National University coach Jeff Napa knows what the Bulldogs need to do to enter the Final Four with a huge momentum boost—rid themselves of roadblocks and let everything flow from there.

Far Eastern University is just one of those obstacles.

“We have to be ready in this last stretch of the second round,” Napa said, immediately after National U’s playoff-clinching win over Adamson in the UAAP Season 88 men’s basketball tournament at UST Quadricentennial Pavilion on Saturday.

“They have to show their best performances all the way, so at least, somehow, [their] goal [becomes] reachable bit by bit.”

NU will not take FEU lightly in a Wednesday showdown scheduled at Mall of Asia Arena, not even if both schools are on different zip codes in the standings.

The Bulldogs, at 9-2 (win-loss) and on top of the heap, are supposed to be heavy favorites against the 4-6 Tamaraws.

But a hungry squad is a dangerous squad.

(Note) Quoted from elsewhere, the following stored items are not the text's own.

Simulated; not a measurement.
{"formula": "CaMgF4", "space_group": "C2/c", "property": "effective masses", "method": {"name": "r²SCAN without spin–orbit coupling or phonons, as the bare bands' conductivity masses, averaged over each edge's carriers at 300 K", "program": "The DFT code and BoltzTraP2 26.3.1", "known_error": "We have no test on bands as narrow as its holes', whose masses depend strongly on the functional, and whose real carriers often hop as small polarons, while in our tests the electrons' masses of 12 semiconductors were 8% off HSE06's."}, "notes": ["A carrier's mass is the harmonic mean over directions.", "The distance to the next band is the least at one k-point, among the states within 0.1 eV of the edge.", "Coordinates of k are in the reciprocal axes of the conventional cell.", "The remaining notes are on the crystal's structure and ground state.", "The gap of a halide in r²SCAN is typically 25 to 35% too narrow, by our tests."], "caution": "The crystal's structure or ground state is in some doubt; see the notes after the results.", "structure": {"cell": {"a": 6.907, "b": 10.84, "c": 5.081, "beta": 129.5}, "sites": [["Ca", "4e", 0, 0.1375, 0.25], ["Mg", "4e", 0, 0.5882, 0.25], ["F", "8f", 0.1494, 0.2907, 0.6493], ["F", "8f", 0.238, 0.4711, 0.2339]], "relaxed_in": "r²SCAN", "starting_structure": "a calculated one from the Alexandria database"}, "values": {"electron_mass_mₑ": 0.58, "electron_masses_by_direction_mₑ": {"at 3° from c": 0.56, "across that direction": 0.59}, "electron_density_of_states_mass_mₑ": 0.57, "effective_density_of_conduction_states_at_300_K_per_cm3": 1.1e+19, "conduction_bottom_at": "Γ", "distance_to_the_next_conduction_band_eV": 1.51, "hole_mass_mₑ": 8.9, "hole_masses_by_direction_mₑ": {"at 4° from the normal to the ab plane": 5.2, "at 4° from a": 12, "along b": 18}, "hole_density_of_states_mass_mₑ": 9.6, "effective_density_of_valence_states_at_300_K_per_cm3": 7.5e+20, "valence_top_at": "zone-boundary point k = (0, 1, 0)", "distance_to_the_next_valence_band_eV": 0.03}, "ground_state": {"method": "r²SCAN", "program": "dft", "energy_above_hull_meV_per_atom": 36, "magnetic_order": "none"}, "notes_on_the_results": {"notes": ["The remaining notes are on the crystal's structure and ground state.", "Learned potentials relaxed some other structures of this formula and put them higher, and DFT didn't calculate them, so one may still be lower."]}, "run_times": {"this_property": ["r²SCAN single point with band energies, 5 runs (12 atoms, 75 k-points): from 7 s (bands at 109 k-points) to 12 s (bands at 320 k-points) on 16 vCPUs (AMD EPYC), summing to 47 s.", "BoltzTraP2, band interpolation and Boltzmann transport (12 atoms, 6 bands, 524 irreducible k-points): 12 s on 4 vCPUs (AMD EPYC).", "Together these used 13 vCPU-minutes."]}}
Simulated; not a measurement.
{"formula": "MgZnV4O10", "space_group": "Amm2", "property": "a calculation that gave no result", "of": {"calculation": "magnetocrystalline anisotropy", "settings": {"functional": "r2SCAN", "self-consistent": false}}, "method": {"name": "magnetocrystalline anisotropy, for the crystal as relaxed in r²SCAN+U (U = 1 eV on V)", "program": "dft"}, "notes": ["The remaining notes are on the crystal's structure and ground state.", "r²SCAN+U can choose the wrong magnetic order, or give one to a crystal that really has none.", "A U can give moments to a compound with one d electron that really has none, as it does the metal SrVO₃, and VO₂, whose ions really pair."], "caution": "The crystal's structure or ground state is in some doubt; see the notes after the results.", "structure": {"cell": {"a": 11.125, "b": 3.639, "c": 10.029}, "sites": [["Mg", "2a", 0, 0, 0], ["Zn", "2b", 0.5, 0, 0.2128], ["V", "4c", 0.1513, 0, 0.3089], ["V", "4c", 0.3466, 0, 0.9071], ["O", "2a", 0, 0, 0.4112], ["O", "2b", 0.5, 0, 0.8049], ["O", "4c", 0.1221, 0, 0.1503], ["O", "4c", 0.1723, 0, 0.8748], ["O", "4c", 0.3243, 0, 0.3437], ["O", "4c", 0.3781, 0, 0.0654]], "relaxed_in": "r²SCAN+U (U = 1 eV on V)", "starting_structure": "a calculated one from the Materials Project"}, "ground_state": {"method": "r²SCAN+U", "program": "dft", "energy_above_hull_meV_per_atom": 25, "magnetic_order": "antiferromagnetic"}, "notes_on_the_results": {"notes": ["The anisotropy is not settled, since the spins' response to spin–orbit coupling could not be solved in second variation. Self-consistent runs, which don't need that response, weren't made.", "The remaining notes are on the crystal's structure and ground state.", "Learned potentials relaxed some other structures of this formula and put them higher, and DFT didn't calculate them, so one may still be lower."]}, "run_times": {"this_calculation": ["r²SCAN single point with force-theorem magnetic anisotropy, stopped by an error (16 atoms, 54 k-points, spin-polarised): 36 s on 16 vCPUs (AMD EPYC).", "r²SCAN single point (16 atoms, 54 k-points, spin-polarised): 46 s on 4 vCPUs (AMD EPYC).", "pymatgen, Ewald sums of magnetic dipoles: 1 s on 4 vCPUs (AMD EPYC).", "Together these used 13 vCPU-minutes."]}}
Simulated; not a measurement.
{"material": "amorphous Fe₅₅Co₂₂B₁₃Mo₁₀", "nominal_atomic_percent": {"B": 13.0, "Co": 22.0, "Fe": 55.0, "Mo": 10.0}, "how_its_cells_were_made": "The learned potential PET-OMat-S 1.0 cooled 4 melts of about 100 atoms (starting temperature 2900 to 3400 K) at 80 to 93 K/ps, with its pressure corrected to DFT's, to 45% of their starting temperature, and then to 300 K in a few ps. VASP, in r²SCAN at one k-point, with collinear spin from a ferromagnetic start, then relaxed each glass's atoms and volume at 0 K. So fast a quench leaves more disorder than a real glass has, and the composition may really crystallise or unmix.", "cell": "Number 3 of 4. One cell's values scatter about the glass's.", "atoms_in_the_cell": {"B": 13, "Co": 21, "Fe": 54, "Mo": 10}, "structure": {"method": "A learned potential's quench, relaxed in r²SCAN by VASP.", "cubic_cell_side_angstrom": 10.339, "positions_angstrom": {"B": [[4.07, 0.38, 8.6], [0.27, 4.23, 7.24], [9.94, 8.81, 2.93], [4.15, 3.97, 6.68], [6.68, 3.92, 9.38], [4.45, 7.03, 5.72], [5.84, 0.56, 0.44], [0.57, 0.08, 7.96], [1.37, 7.43, 4.96], [4.01, 5.72, 0.72], [9.97, 3.55, 8.79], [9.81, 6.98, 8.06], [7.08, 1.2, 7.61]], "Co": [[0.45, 3.75, 2.86], [10.26, 1.65, 9.85], [0.47, 5.39, 8.91], [8.93, 0.47, 7.82], [7.39, 5.97, 3.61], [4.49, 5.87, 7.36], [5.61, 4.01, 2.9], [2.97, 3.35, 3.61], [5.14, 2.55, 4.86], [3.34, 7.68, 4.04], [6.06, 7.69, 4.7], [0.97, 2.18, 7.67], [9.2, 1.88, 1.84], [1.66, 8.59, 0.35], [8.43, 7.28, 6.49], [8.24, 4.13, 2.38], [0.61, 6.22, 6.51], [7.13, 0.19, 2.07], [10.05, 9.59, 9.59], [8.4, 4.99, 10.02], [1.07, 1.49, 3.8]], "Fe": [[4.96, 9.09, 2.83], [8.17, 2.59, 8.93], [5.14, 0.98, 6.66], [8.03, 0.44, 10.18], [8.95, 8.77, 1.16], [2.61, 9.87, 2.23], [1.15, 8.19, 8.41], [1.86, 3.33, 9.66], [6.77, 5.85, 6.08], [5.79, 1.8, 9.01], [1.17, 5.64, 3.87], [9.32, 5.1, 4.94], [3.84, 3.73, 1.38], [3.71, 8.63, 8.56], [2.31, 4.44, 7.52], [1.7, 5.39, 1.12], [2.02, 0.43, 9.57], [7.57, 1.52, 5.66], [9.09, 2.93, 6.72], [0.35, 0.04, 1.6], [0.02, 0.94, 5.88], [9.63, 6.04, 2.3], [5.2, 7.14, 9.88], [10.12, 3.82, 0.64], [7.64, 6.79, 1.0], [2.9, 2.51, 5.82], [5.89, 7.78, 7.3], [5.5, 6.72, 2.4], [4.12, 9.73, 0.27], [7.25, 3.88, 4.85], [2.66, 7.81, 6.52], [4.62, 9.16, 5.83], [1.28, 7.62, 2.51], [9.67, 7.48, 4.43], [6.17, 0.1, 4.37], [7.09, 2.12, 3.32], [7.53, 9.49, 6.31], [6.1, 5.06, 0.79], [10.32, 8.81, 6.47], [3.92, 1.78, 0.04], [3.54, 7.63, 1.3], [3.37, 5.61, 2.87], [9.31, 2.64, 4.24], [0.91, 3.62, 5.37], [7.63, 8.3, 3.11], [6.1, 9.76, 8.67], [8.7, 5.12, 7.6], [1.14, 9.43, 4.28], [2.79, 5.56, 5.55], [10.19, 6.98, 0.05], [4.96, 5.17, 4.75], [6.66, 5.87, 8.61], [3.44, 2.24, 8.07], [6.33, 8.82, 0.75]], "Mo": [[4.46, 4.27, 9.3], [8.92, 0.12, 3.84], [2.48, 10.31, 6.9], [2.75, 6.31, 9.22], [6.63, 2.61, 0.85], [1.87, 2.15, 1.56], [8.12, 8.1, 8.95], [4.71, 1.42, 2.39], [6.23, 3.48, 7.18], [3.4, 0.5, 4.39]]}}, "density": {"method": "The volume that VASP's r²SCAN gave after the learned potential's quench.", "known_error": "Against 31 measured amorphous metals it was 3% high on average, and its root-mean-square error in a change was 9%.", "g_per_cm3": 8.04}}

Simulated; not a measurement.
{"formula": "Na3Th(PO4)(P2O7)", "space_group": "P-1", "property": "effective masses", "method": {"name": "r²SCAN without spin–orbit coupling or phonons, as the bare bands' conductivity masses, averaged over each edge's carriers at 300 K", "program": "The DFT code and BoltzTraP2 26.3.1"}, "notes": ["A carrier's mass is the harmonic mean over directions.", "The distance to the next band is the least at one k-point, among the states within 0.1 eV of the edge.", "A density-of-states mass gives the effective density of states at 300 K, and can lie under the conductivity mass where a band isn't parabolic.", "Values are capped at 50 mₑ. A heavier mass is only rough, and the interpolation's noise can make it far too light.", "In reality an actinide's 5f bands are much changed by spin–orbit coupling and by correlation, which are left out, so the figures for any edge that is made of them are only a rough guide.", "Coordinates of k are in the reciprocal axes of the conventional cell.", "The remaining notes are on the crystal's structure and ground state.", "The gap in r²SCAN is typically 20 to 30% too narrow, by our tests."], "caution": "Some of these results are doubtful; see the notes after them.", "structure": {"cell": {"a": 6.491, "b": 8.691, "c": 8.882, "alpha": 109.42, "beta": 93.3, "gamma": 103.71}, "sites": [["Na", "2i", 0.0972, 0.3209, 0.4363], ["Na", "2i", 0.1346, 0.5041, 0.8645], ["Na", "2i", 0.1931, 0.9085, 0.957], ["Th", "2i", 0.4255, 0.1655, 0.7114], ["P", "2i", 0.0943, 0.8837, 0.2953], ["P", "2i", 0.3546, 0.3623, 0.1294], ["P", "2i", 0.4022, 0.7213, 0.638], ["O", "2i", 0.0029, -0.0039, 0.7587], ["O", "2i", 0.093, 0.2382, 0.6659], ["O", "2i", 0.1228, 0.3583, 0.1066], ["O", "2i", 0.2008, 0.5986, 0.6473], ["O", "2i", 0.2081, 0.7801, 0.1656], ["O", "2i", 0.2723, 0.973, 0.4442], ["O", "2i", 0.3895, 0.3196, 0.2922], ["O", "2i", 0.4133, 0.2207, 0.9968], ["O", "2i", 0.413, 0.903, 0.7455], ["O", "2i", 0.4403, 0.7022, 0.4669], ["O", "2i", 0.4873, 0.4662, 0.8386]], "relaxed_in": "r²SCAN", "starting_structure": "a calculated one from the Materials Project"}, "values": {"electron_mass_mₑ": "over 50", "electron_masses_by_direction_mₑ": {"at 6° from [1−1−1]": "over 50", "at 22° from [111]": "over 50", "at 9° from [01−1]": "over 50"}, "electron_density_of_states_mass_mₑ": 29, "effective_density_of_conduction_states_at_300_K_per_cm3": 3.9e+21, "conduction_bottom_at": "Γ", "distance_to_the_next_conduction_band_eV": 0.01, "hole_mass_mₑ": 8.3, "hole_masses_by_direction_mₑ": {"at 15° from [110]": 4.9, "at 21° from [10−1]": 8.9, "at 19° from [1−11]": 22}, "hole_density_of_states_mass_mₑ": 9.6, "effective_density_of_valence_states_at_300_K_per_cm3": 7.4e+20, "valence_top_at": "near k = (0.41, 0.01, 0.33)", "distance_to_the_next_valence_band_eV": 0.0}, "ground_state": {"method": "r²SCAN", "program": "dft", "energy_above_hull_meV_per_atom": 0, "magnetic_order": "none"}, "notes_on_the_results": {"notes": ["Electrons, whose edge lies at Γ: 140 mₑ at 6° from [1−1−1], 220 at 22° from [111] and 990 at 9° from [01−1], with a harmonic mean of 240. Their density-of-states mass, with all bands and valleys, is 28.9 mₑ. At the edge's own wavevector, the next band lies 0.06 eV higher. Among the states within 0.1 eV of the edge, that vertical distance falls to about 0.01 eV."], "on_the_method": {"known_error": "We have no test on bands as narrow as its electrons' and holes', whose masses depend strongly on the functional, and whose real carriers often hop as small polarons."}}, "run_times": {"this_property": ["r²SCAN single point with band energies, 6 runs (36 atoms, 36 k-points): from 11 s (bands at 2 k-points) to 54 s (bands at 305 k-points) on 16 vCPUs (AMD EPYC), summing to 3.5 min.", "BoltzTraP2, band interpolation and Boltzmann transport (36 atoms, 23 bands, 343 irreducible k-points): 13 s on 4 vCPUs (AMD EPYC).", "Together these used 56 vCPU-minutes."]}}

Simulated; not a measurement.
{"formula": "AlGeF5", "space_group": "Immm", "property": "refractive index and optical absorption", "method": {"name": "r²SCAN by independent particles, moved to HSE06's gap, without excitons, local fields, phonons or spin–orbit coupling", "program": "dft", "known_error": "In our tests on 54 crystals with direct gaps over 1.2 eV, it missed the refractive index measured below the gap by 3% on average, while Abbe numbers were about a quarter too high, and absorption near the edge was often only half the measured."}, "notes": ["The onsets rest on HSE06's gap, which is too narrow in such halides, and leave out excitons, which lower a real edge and so take back part of that error. In our tests on five, that gap lay from 1.5 eV under the measured edge of absorption to 0.3 above it.", "Coordinates of k are in the reciprocal axes of the conventional cell.", "The remaining notes are on the crystal's structure and ground state.", "The gap of a halide in r²SCAN is typically 25 to 35% too narrow, by our tests."], "structure": {"cell": {"a": 3.664, "b": 6.493, "c": 7.826}, "sites": [["Al", "2a", 0, 0, 0], ["Ge", "2c", 0.5, 0.5, 0], ["F", "2b", 0, 0.5, 0.5], ["F", "4g", 0, 0.2807, 0], ["F", "4i", 0, 0, 0.2274]], "relaxed_in": "r²SCAN", "starting_structure": "a calculated one from the Alexandria database"}, "values": {"refractive_index_at_long_wavelengths": 1.57, "electronic_permittivity": 2.46, "refractive_index_at_589_nm": 1.59, "refractive_index_at_589_nm_by_polarisation": {"along a": 1.61, "along b": 1.58, "along c": 1.57}, "birefringence_at_long_wavelengths": 0.028, "birefringence_at_589_nm": 0.033, "abbe_number": 40, "onset_of_direct_absorption_at_1_per_μm_eV": 6.01, "onset_above_band_gap_eV": 0.81, "onset_of_direct_absorption_at_10_per_μm_eV": 6.13, "direct_absorption_at_589_nm_per_μm": 0, "efficiency_of_an_ideal_solar_cell_0.5_μm_thick_by_direct_absorption_percent": 0.0}, "ground_state": {"method": "r²SCAN", "program": "dft", "energy_above_hull_meV_per_atom": 133, "magnetic_order": "none"}, "notes_on_the_results": {"notes": ["Every transition is moved up by 1.07 eV, which makes the least direct gap 6.01 eV, as in HSE06. The band gap in HSE06 is 5.20 eV, and without phonons nothing is absorbed between the two.", "The transition across r²SCAN's least direct gap, at the zone-boundary point k = (0, 0.5, 0.5), is allowed: its Kane energy 2|p|²/m is 1.65 eV, as a mean over polarisations (0.00 along a, 4.5 along b and 0.41 along c).", "Some polarisation reaches 1 per μm at 6.01 eV, and at 6.60 eV all of them do, a spread of 0.59 eV. By axis, it is first reached at 6.60 eV along a, 6.01 eV along b and 6.04 eV along c.", "Up to 13 eV, the mean ε₂, smoothed by 0.1 eV, has peaks of 3.6 at 6.8 eV, 3.9 at 8.4 eV, 1.6 at 11.3 eV and 1.7 at 12.1 eV."]}, "run_times": {"this_property": ["HSE06 single point with band energies (7 atoms, 75 k-points, bands at 4 k-points): 10 s on 16 vCPUs (AMD EPYC).", "r²SCAN single point with independent-particle optics (7 atoms, 192 k-points, 96-point k-mesh for the optics, 48 bands, k·p interpolation between the k-points): 26 s on 4 vCPUs (AMD EPYC).", "r²SCAN single point with independent-particle optics (7 atoms, 192 k-points, 1 k-point for the optics, 14 empty bands): 6 s on 4 vCPUs (AMD EPYC).", "Together these used 4.8 vCPU-minutes."]}}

And that is what FEU is right now.

“We put ourselves in the situation where if we continue to play good basketball, we’ll be in the conversation,” coach Sean Chambers said recently.

“It’s been an amazing season and I’m happy that we’re able to put ourselves in this kind of conversation this late in the season,” he added.

UST vs UE

FEU has the opportunity to add noise to that talk by leapfrogging the squads above them: Adamson (5-6), Ateneo (5-5) and University of Santo Tomas (5-5).

And that’s where the Tamaraws’ hunger will come from, a craving sharpened by an opportunity for payback after losing to the Bulldogs in the first round.

And that first-round duel was hardly a competition—NU routed FEU, 84-68.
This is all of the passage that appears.